Belle, they always try to do that don’t they? I hate it when you’re in loos where the door is too far away to keep shut with your feet. Sighhh.
Jo, now I am giggling, hee hee. That was a really good one.
AOJ, I love me a good chuckle.
Swampy, nooooo. That is bad. Hee hee. And the poor woman, looking like a dead cow. Chuckle.
March 21st, 2008 at 4:48 pm
That is so funny. Had me chuckling. I remember those times when they were younger.
That goes as they get older, then they embarrass you in front of parents or work colleagues or (take your pick) with
“But you said the f… word this morning!”
“I thought you told me you hated grandma’s stew?”
Etc. Always be careful what you trust them with…
March 22nd, 2008 at 8:26 am
Akela I had to moderate you then, I have no idea why. I will be over for a read soon.
Crazycath, hi, and I am so scared of the stuff they will say when they get older. I may have to place a gagging order on them.
March 22nd, 2008 at 7:50 pm
Oh, my gosh…this made me laugh! I don’t ever take my 2 year old in any washroom public or private when it’s THAT time of the month because she is very loud and loves to ask LOTS of questions. And if you don’t answer to her satisfaction, she repeats louder. Very embarrassing.

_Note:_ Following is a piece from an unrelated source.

Q: What does DD-PBE0 on HSE06 geometries give for a Ge-vacancy complex (V_Si–Ge_Si) in diamond cubic Si (charge -1, spin 3/2, about C3v symmetry, nucleus: Si with 4 Si at 2.36 to 2.37 Å, 2.36 Å from the atom with the most spin, mean of 6 alike) (remark: the ground state is unsure)?
A: The net spin on the atom (in its Voronoi cell) is 0.043 electrons.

March 23rd, 2008 at 6:27 am
Oh NO! When she was a kid, my wife asked a person if he was a boy or a girl. Whatever the person was, they were highly offended.
March 24th, 2008 at 7:50 pm
Laughing too hard to come up with something witty.
So funny!
March 25th, 2008 at 1:08 pm
Erin, they are sooo embarrassing sometimes aren’t they?
March 25th, 2008 at 1:09 pm
Stephen, a kid once asked me that when I was about 18 and cycling to work with my helmet on. It made me laugh so much.
Yay, I made Miss Burrows laugh. It was so worth the humiliation.
March 25th, 2008 at 11:09 pm
Jo, you always make me smile! There is nothing better than a parent with a sense of humour!